In 2016, after five years of U.S.-brokered negotiations, Jerusalem and Amman concluded an agreement to build a pipeline that would bring natural gas from Israel’s coastal waters to Jordanian power plants. The deal is mutually beneficial, and construction is expected to be completed next year. But many Jordanian parliamentarians have condemned it; most recently, one called on his colleagues “to sacrifice their lives and their children’s lives in order to blow up” the pipeline. Edy Cohen comments:
Despite the peace treaty and two-and-a-half decades of diplomatic relations, many in Jordan continue to regard Israel as an illegitimate enemy state. The government is playing a double game: its public hostility toward Israel enables it to preserve its popularity while, behind the scenes, it maintains good relations with Israel. These covert relations are intended among other things to please the [U.S.] and to ensure the supply of water and other resources.
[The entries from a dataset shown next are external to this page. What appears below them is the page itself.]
Task: estimate the PBEsol result for Pd5S2(001) surface (space group C2/c, #15) (13.4 Å film).
Answer: E_surf 0.96 J/m2

Task: estimate the PBEsol result for Mn2B(101) surface (space group I4/mcm, #140) (4.7 Å film) (remark: doubtful).
Answer: E_surf 3.54 J/m2

Task: estimate the PBEsol result for the (110) surface of Mg4AgGa5 (space group P4/mmm) (8.5 Å film).
Answer: E_surf 0.79 J/m2

Q: What does r2SCAN give for Ba2PdSn6(10-10) surface (space group P-3m1, #164) (5.9 Å film)?
A: The E_surf is 0.39 J/m2.

Q: What does LDA give for the (11-20) surface of Mg3N2 (space group R-3c) (10.8 Å film) (remark: doubtful: it includes the strain energy of another functional's geometry)?
A: The E_surf is 1.92 J/m2.

Q: What does r2SCAN give for the (100) surface of La3Co2Si2N3 (space group I4/mmm) (3.8 Å film)?
A: The E_surf is 1.44 J/m2.

Q: What does optB88-vdW give for Mg2Si3O8(110) surface (space group C2/m, #12) (4.7 Å film) (remark: doubtful: it includes the strain energy of another functional's geometry)?
A: The E_surf is 1.22 J/m2.

Task: estimate the LDA result for Ti2Nb(001) surface (space group I4/mmm, #139) (17.5 Å film) (remark: doubtful: it includes the strain energy of another functional's geometry).
Answer: E_surf 1.90 J/m2

Q: What does HSE06 give for IrCo3Ni2(11-20) surface (space group P3m1, #156) (6.4 Å film) (remark: doubtful: it includes the strain energy of another functional's geometry)?
A: The E_surf is 1.90 J/m2.

Q: What does mBEEF give for CaMnSb2(100) surface (space group P4/nmm, #129) (6.4 Å film) (remark: not the ground state; doubtful: it includes the strain energy of another functional's geometry)?
A: The E_surf is 0.89 J/m2.

Task: estimate the PBEsol result for Np2Se5(001) surface (space group P42/nmc, #137) (15.5 Å film).
Answer: E_surf 0.50 J/m2

Task: estimate the mBEEF result for LaPt3Sb(100) surface (space group I4mm, #107) (12.5 Å film) (remark: doubtful: it includes the strain energy of another functional's geometry).
Answer: E_surf 0.98 J/m2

Thus, despite the fiery rhetoric, the Jordanian government behaves rationally. It is in no hurry to make declarations that would lead to the canceling of the deal, which is vital to the kingdom. [But] King Abdullah has yet to make a statement on the issue. At the end of April the Jordanian media reported that the monarch had been given a report analyzing the gas deal with Israel and the ramifications of continuing or freezing it.
It is unlikely Jordan will back out of the deal. Whether Abdullah will publicly affirm the importance of his country’s alliance with Israel is another matter entirely.